I’m settling down all right. The first week included 3 days in the Napa valley and they were tough considering all the wine tasting we had to do. Other than that I’m still waiting for my bank cards or check which could be useful as very soon I have to buy a car, and find an apartment.
I was out in the big city this weekend. I even checked out the bluegrass festival and listened to some authentic banjo bands.

bluegrass festival

Last Friday, as part of the relocation package, I had a day with a lady consultant in culture and people. We ended up discussing from 9am to 11pm about american, finnish, french, german, middle eastern, iranian, chinese, japanese, indian, russian -and more- cultures. That was pretty intensive ; she had so much knowledge and anecdots about everything.
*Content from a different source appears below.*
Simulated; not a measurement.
{"material": "NiAl(110) on NbB(010) (CrB structure)", "family": "metal films on borides", "design": {"metal": "NiAl(110)", "substrate": "NbB(010)"}, "interface": "NiAl(110) on NbB(010) (CrB structure)", "metal_structure": "caesium chloride", "model": "A clean film on a clean face, at 0 K. It is strained to a common cell with at least six of its atoms to a layer, and never to a smaller one or a multiple of that, even where the two lattices match, so it usually meets the face at many different sites. The work of adhesion is the work to part them, or twice the metal's surface energy if that is less. The contact angle follows from it by the Young–Dupré equation.", "method": "r²SCAN+rVV10 with PAW at 450 eV, in the DFT code. The learned potential PET-MAD searched for the face's reconstruction and the film's placing, and DFT relaxed the lowest that it found, with the ceramic's lower half held and the film's outer layers rigid. There is no dipole correction. Each material's crystal and surface energy, and an insulator's band edges, were calculated once beforehand, and aren't among this design's timed runs.", "check_against_measurements": {"summary": "The work of adhesion was compared with published wetting, mostly read at second hand (Samsonov 1973, Passerone 2006 and 2007, and others). Nearly all is of liquid drops, whose works were divided by 0.78, the median ratio of the liquids' measured tensions to the calculated surface energies. On 18 pairs, changes were 1.21 J/m² off, against 1.36 for predicting none. All 18 were calculated to wet fully, though 13 were measured at over 90°, perhaps on oxidised faces. Each value is then twice the metal's surface energy, whatever the substrate. With one disputed pair, Cu on TiB₂, the method is no better than predicting no change. The height is unchecked. Those pairs are all on TiB₂, ZrB₂ and HfB₂, so the other borides are unchecked, as are films of Sb, Bi and compounds.", "properties": {"work of adhesion": {"bar": "missed, with an error in a change of 1.21 J/m² where at most 0.45 was allowed, and 55% of signs right where 80% were needed", "least_change_taken_as_resolved": "1.3 J/m²"}}}, "warnings": ["The film is perfectly ordered, and none of its elements is let gather at a face. Its contact angle is only formal."], "work_of_adhesion_J_per_m2": 3.8, "work_to_part_J_per_m2": 3.8, "work_to_part_before_sides_relax_J_per_m2": 4.68, "work_to_part_by_PET_MAD_J_per_m2": 3.2, "given_back_as_sides_relax_J_per_m2": {"film": 0.77, "ceramic": 0.1}, "contact_angle_degrees": 25, "metal_surface_energy_J_per_m2": 2.0, "ceramic_surface_energy_mean_of_both_faces_J_per_m2": 3.72, "first_layer_above_highest_ceramic_atom_angstrom": 2.13, "first_layer_to_nearest_ceramic_atom": {"Al–Nb": {"least_angstrom": 2.63, "mean_angstrom": 2.77, "film_atoms": 8, "film_atoms_near_the_least": 8, "near_means_within_angstrom": 0.35}, "Al–B": {"least_angstrom": 2.88, "mean_angstrom": 3.46, "film_atoms": 8, "film_atoms_near_the_least": 3, "near_means_within_angstrom": 0.35}, "Ni–Nb": {"least_angstrom": 2.5, "mean_angstrom": 2.59, "film_atoms": 8, "film_atoms_near_the_least": 8, "near_means_within_angstrom": 0.35}, "Ni–B": {"least_angstrom": 2.17, "mean_angstrom": 3.16, "film_atoms": 8, "film_atoms_near_the_least": 1, "near_means_within_angstrom": 0.35}}, "in_the_top_angstrom_of_a_cell_of_the_bare_face": "1 Nb and 1 B", "area_angstrom2": 93.7, "film_principal_strains": [0.0169, -0.0019], "angle_as_laid_between_film_shortest_in_plane_bond_and_face_shortest_repeat_degrees": 19.1, "k_mesh": [3, 3, 1], "crystals": ["NbB is indexed in Cmcm, with a = 3.293 Å, b = 8.729 Å, c = 3.163 Å, as DFT relaxed it. It started from the Crystallography Open Database's entry 1511254, which PET-MAD relaxed first.", "NiAl is indexed in Pm-3m, with a = 2.857 Å, as DFT relaxed it. It started from the Crystallography Open Database's entry 9008802, which PET-MAD relaxed first."], "structure_relaxed_by_PET_MAD": {"cell_angstrom": [[-9.879, 0.0, 0.0], [3.293, -9.489, 0.0], [0.0, 0.0, 26.312]], "elements": ["Nb", "Nb", "Nb", "Nb", "Nb", "Nb", "Nb", "Nb", "Nb", "B", "B", "B", "B", "B", "B", "B", "B", "B", "B", "B", "B", "B", "B", "B", "B", "B", "B", "Nb", "Nb", "Nb", "Nb", "Nb", "Nb", "Nb", "Nb", "Nb", "Nb", "Nb", "Nb", "Nb", "Nb", "Nb", "Nb", "Nb", "Nb", "B", "B", "B", "B", "B", "B", "B", "B", "B", "B", "B", "B", "B", "B", "B", "B", "B", "B", "Nb", "Nb", "Nb", "Nb", "Nb", "Nb", "Nb", "Nb", "Nb", "Al", "Al", "Al", "Al", "Al", "Al", "Al", "Al", "Ni", "Ni", "Ni", "Ni", "Ni", "Ni", "Ni", "Ni", "Al", "Al", "Al", "Al", "Al", "Al", "Al", "Al", "Ni", "Ni", "Ni", "Ni", "Ni", "Ni", "Ni", "Ni", "Al", "Al", "Al", "Al", "Al", "Al", "Al", "Al", "Ni", "Ni", "Ni", "Ni", "Ni", "Ni", "Ni", "Ni", "Al", "Al", "Al", "Al", "Al", "Al", "Al", "Al", "Ni", "Ni", "Ni", "Ni", "Ni", "Ni", "Ni", "Ni"], "positions_angstrom": [[0.0, -3.955, 5.5], [-3.293, -3.955, 5.5], [-6.586, -3.955, 5.5], [0.0, -0.792, 5.5], [-3.293, -0.792, 5.5], [-6.586, -0.792, 5.5], [-6.586, -7.118, 5.5], [0.0, -7.118, 5.5], [-3.293, -7.118, 5.5], [-1.647, -5.536, 6.255], [-4.94, -5.536, 6.255], [1.646, -5.536, 6.255], [-1.647, -2.373, 6.255], [-4.94, -2.373, 6.255], [-8.233, -2.373, 6.255], [1.646, -8.698, 6.255], [-1.647, -8.698, 6.255], [-4.94, -8.698, 6.255], [-1.646, -3.954, 7.205], [-4.939, -3.954, 7.205], [-8.232, -3.954, 7.205], [-1.646, -0.791, 7.205], [-4.939, -0.791, 7.205], [-8.232, -0.791, 7.205], [1.647, -7.117, 7.205], [-1.646, -7.117, 7.205], [-4.939, -7.117, 7.205], [-0.0, -5.535, 7.985], [-3.293, -5.535, 7.985], [-6.586, -5.535, 7.985], [-0.0, -2.372, 7.985], [-3.293, -2.372, 7.985], [-6.586, -2.372, 7.985], [-6.586, -8.698, 7.985], [0.0, -8.698, 7.985], [-3.293, -8.698, 7.985], [-1.649, -3.957, 9.846], [-4.933, -3.964, 9.848], [-8.23, -3.955, 9.834], [-1.652, -0.778, 9.813], [-4.945, -0.787, 9.823], [-8.227, -0.793, 9.806], [1.656, -7.115, 9.82], [-1.652, -7.109, 9.834], [-4.935, -7.112, 9.847], [0.026, -5.537, 10.612], [-3.299, -5.538, 10.681], [-6.59, -5.542, 10.649], [0.006, -2.367, 10.593], [-3.289, -2.363, 10.604], [-6.601, -2.377, 10.602], [-6.576, -8.694, 10.595], [-0.007, -8.695, 10.605], [-3.298, -8.696, 10.61], [0.008, -3.941, 11.548], [-3.283, -3.956, 11.615], [-6.589, -3.958, 11.55], [0.013, -0.786, 11.497], [-3.306, -0.77, 11.556], [-6.599, -0.796, 11.537], [-6.588, -7.127, 11.549], [0.015, -7.132, 11.522], [-3.293, -7.117, 11.585], [-1.55, -5.561, 12.412], [-4.968, -5.543, 12.5], [1.614, -5.552, 12.458], [-1.653, -2.294, 12.363], [-4.956, -2.33, 12.337], [-8.235, -2.349, 12.428], [1.671, -8.744, 12.373], [-1.669, -8.701, 12.401], [-4.948, -8.758, 12.395], [-3.498, -7.84, 14.61], [-8.498, -7.763, 14.834], [-5.206, -10.246, 14.77], [-1.93, -12.71, 14.844], [-10.073, -10.358, 14.405], [-6.95, -12.688, 14.626], [-6.833, -5.493, 14.83], [-11.817, -5.524, 15.011], [-4.4, -5.622, 14.974], [-9.37, -5.452, 14.866], [-6.031, -7.829, 14.663], [-2.794, -10.317, 14.404], [-10.924, -7.844, 14.734], [-7.622, -10.163, 14.683], [-4.427, -12.689, 14.783], [-9.718, -13.297, 13.755], [-5.244, -6.759, 16.823], [-10.158, -6.726, 16.825], [-6.861, -9.068, 16.753], [-3.566, -11.428, 16.73], [-11.809, -9.111, 16.66], [-8.525, -11.454, 16.668], [-5.205, -13.804, 16.81], [-10.127, -13.774, 16.782], [-12.667, -6.761, 16.836], [-7.681, -6.707, 16.829], [-4.364, -9.094, 16.787], [-10.967, -11.414, 16.804], [-9.369, -9.134, 16.709], [-6.081, -11.439, 16.738], [-2.74, -13.792, 16.832], [-7.63, -13.792, 16.858], [-3.566, -7.894, 18.792], [-8.506, -7.894, 18.792], [-5.213, -10.266, 18.792], [-1.92, -12.638, 18.792], [-10.153, -10.266, 18.792], [-6.86, -12.638, 18.792], [-6.86, -5.522, 18.792], [-11.799, -5.522, 18.792], [-4.39, -5.522, 18.792], [-9.329, -5.522, 18.792], [-6.036, -7.894, 18.792], [-2.743, -10.266, 18.792], [-10.976, -7.894, 18.792], [-7.683, -10.266, 18.792], [-4.39, -12.638, 18.792], [-9.329, -12.638, 18.792], [-5.213, -6.708, 20.812], [-10.153, -6.708, 20.812], [-6.86, -9.08, 20.812], [-3.566, -11.452, 20.812], [-11.799, -9.08, 20.812], [-8.506, -11.452, 20.812], [-5.213, -13.825, 20.812], [-10.153, -13.825, 20.812], [-12.622, -6.708, 20.812], [-7.683, -6.708, 20.812], [-4.39, -9.08, 20.812], [-10.976, -11.452, 20.812], [-9.329, -9.08, 20.812], [-6.036, -11.452, 20.812], [-2.743, -13.825, 20.812], [-7.683, -13.825, 20.812]]}, "structure_relaxed_by_DFT": {"cell_angstrom": [[-9.879, 0.0, 0.0], [3.293, -9.489, 0.0], [0.0, 0.0, 26.312]], "elements": ["Nb", "Nb", "Nb", "Nb", "Nb", "Nb", "Nb", "Nb", "Nb", "B", "B", "B", "B", "B", "B", "B", "B", "B", "B", "B", "B", "B", "B", "B", "B", "B", "B", "Nb", "Nb", "Nb", "Nb", "Nb", "Nb", "Nb", "Nb", "Nb", "Nb", "Nb", "Nb", "Nb", "Nb", "Nb", "Nb", "Nb", "Nb", "B", "B", "B", "B", "B", "B", "B", "B", "B", "B", "B", "B", "B", "B", "B", "B", "B", "B", "Nb", "Nb", "Nb", "Nb", "Nb", "Nb", "Nb", "Nb", "Nb", "Al", "Al", "Al", "Al", "Al", "Al", "Al", "Al", "Ni", "Ni", "Ni", "Ni", "Ni", "Ni", "Ni", "Ni", "Al", "Al", "Al", "Al", "Al", "Al", "Al", "Al", "Ni", "Ni", "Ni", "Ni", "Ni", "Ni", "Ni", "Ni", "Al", "Al", "Al", "Al", "Al", "Al", "Al", "Al", "Ni", "Ni", "Ni", "Ni", "Ni", "Ni", "Ni", "Ni", "Al", "Al", "Al", "Al", "Al", "Al", "Al", "Al", "Ni", "Ni", "Ni", "Ni", "Ni", "Ni", "Ni", "Ni"], "positions_angstrom": [[0.0, -3.955, 5.5], [-3.293, -3.955, 5.5], [-6.586, -3.955, 5.5], [0.0, -0.792, 5.5], [-3.293, -0.792, 5.5], [-6.586, -0.792, 5.5], [-6.586, -7.118, 5.5], [0.0, -7.118, 5.5], [-3.293, -7.118, 5.5], [-1.647, -5.536, 6.255], [-4.94, -5.536, 6.255], [1.646, -5.536, 6.255], [-1.647, -2.373, 6.255], [-4.94, -2.373, 6.255], [-8.233, -2.373, 6.255], [1.646, -8.698, 6.255], [-1.647, -8.698, 6.255], [-4.94, -8.698, 6.255], [-1.646, -3.954, 7.205], [-4.939, -3.954, 7.205], [-8.232, -3.954, 7.205], [-1.646, -0.791, 7.205], [-4.939, -0.791, 7.205], [-8.232, -0.791, 7.205], [1.647, -7.117, 7.205], [-1.646, -7.117, 7.205], [-4.939, -7.117, 7.205], [0.0, -5.535, 7.985], [-3.293, -5.535, 7.985], [-6.586, -5.535, 7.985], [0.0, -2.372, 7.985], [-3.293, -2.372, 7.985], [-6.586, -2.372, 7.985], [-6.586, -8.698, 7.985], [0.0, -8.698, 7.985], [-3.293, -8.698, 7.985], [-1.644, -3.963, 9.876], [-4.941, -3.973, 9.88], [-8.238, -3.96, 9.879], [-1.65, -0.778, 9.848], [-4.955, -0.802, 9.857], [-8.233, -0.798, 9.844], [1.648, -7.118, 9.854], [-1.652, -7.118, 9.869], [-4.944, -7.123, 9.887], [0.024, -5.54, 10.643], [-3.304, -5.546, 10.688], [-6.596, -5.546, 10.664], [-0.002, -2.373, 10.613], [-3.277, -2.38, 10.597], [-6.616, -2.39, 10.638], [-6.586, -8.696, 10.628], [-0.016, -8.698, 10.612], [-3.302, -8.708, 10.623], [-0.008, -3.955, 11.564], [-3.27, -3.973, 11.618], [-6.597, -3.973, 11.572], [0.011, -0.785, 11.518], [-3.306, -0.789, 11.539], [-6.608, -0.809, 11.57], [-6.601, -7.128, 11.563], [0.013, -7.13, 11.541], [-3.297, -7.131, 11.586], [-1.592, -5.584, 12.423], [-4.976, -5.544, 12.512], [1.635, -5.58, 12.486], [-1.655, -2.294, 12.366], [-4.93, -2.369, 12.327], [-8.28, -2.335, 12.448], [1.625, -8.727, 12.395], [-1.674, -8.723, 12.389], [-4.941, -8.76, 12.413], [-3.359, -7.762, 14.552], [-8.352, -7.715, 14.862], [-5.13, -10.185, 14.819], [-1.835, -12.6, 14.89], [-10.042, -10.282, 14.41], [-6.884, -12.632, 14.639], [-6.746, -5.426, 14.839], [-11.731, -5.421, 15.032], [-4.328, -5.574, 14.965], [-9.251, -5.379, 14.876], [-5.904, -7.769, 14.664], [-2.896, -10.415, 14.06], [-10.696, -7.587, 14.522], [-7.507, -10.106, 14.621], [-4.334, -12.634, 14.787], [-9.687, -13.262, 13.775], [-5.169, -6.68, 16.813], [-10.086, -6.67, 16.794], [-6.784, -9.001, 16.735], [-3.468, -11.329, 16.699], [-11.711, -9.017, 16.524], [-8.443, -11.373, 16.63], [-5.114, -13.721, 16.801], [-10.043, -13.692, 16.765], [-12.593, -6.701, 16.839], [-7.609, -6.625, 16.835], [-4.274, -8.988, 16.794], [-10.872, -11.316, 16.842], [-9.309, -9.078, 16.707], [-5.996, -11.367, 16.758], [-2.645, -13.708, 16.836], [-7.543, -13.71, 16.867], [-3.494, -7.81, 18.776], [-8.433, -7.81, 18.776], [-5.14, -10.182, 18.776], [-1.847, -12.554, 18.776], [-10.08, -10.182, 18.776], [-6.787, -12.554, 18.776], [-6.787, -5.438, 18.776], [-11.726, -5.438, 18.776], [-4.317, -5.438, 18.776], [-9.256, -5.438, 18.776], [-5.963, -7.81, 18.776], [-2.67, -10.182, 18.776], [-10.903, -7.81, 18.776], [-7.61, -10.182, 18.776], [-4.317, -12.554, 18.776], [-9.256, -12.554, 18.776], [-5.14, -6.624, 20.796], [-10.08, -6.624, 20.796], [-6.787, -8.996, 20.796], [-3.494, -11.368, 20.796], [-11.726, -8.996, 20.796], [-8.433, -11.368, 20.796], [-5.14, -13.74, 20.796], [-10.08, -13.74, 20.796], [-12.549, -6.624, 20.796], [-7.61, -6.624, 20.796], [-4.317, -8.996, 20.796], [-10.903, -11.368, 20.796], [-9.256, -8.996, 20.796], [-5.963, -11.368, 20.796], [-2.67, -13.74, 20.796], [-7.61, -13.74, 20.796]]}, "run_times": ["search of a film's placings with PET-MAD (136 atoms): 87 s on 16 vCPUs (Intel Xeon).", "r²SCAN+rVV10 relaxation of a slab, 5 runs (64 to 136 atoms): 61 to 722 s each on 16 vCPUs (AMD EPYC, Intel Xeon)."]}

I just hope I can remember half and use a quarter of it. The most important principle is to try to bring up the cultural aspects when it comes to communication, work, life situations. And especially in an internation work context when facing problems or weird situations, ask first ‘does this come from cultural differences?’ (and think hard about that) before reaching the conclusion that the person is difficult to work with or incompetent or annoying… There’d be so much to tell, and about what she made me understand about my own behaviors. But something short and interesting. It’s about what makes a person happy at the end of the day:

  • A Finn is happy when he (she) did his best to his own personal standard (and the consultant said that was pretty unique).
  • A French is happy when he (she) lives or works to the fullest – like for tasting wine, by connecting to all senses.
  • An American is happy when he (she) gets things done.

She did not tell me about Germans, Swedes or Irish, Dutch people though… Do you have suggestions?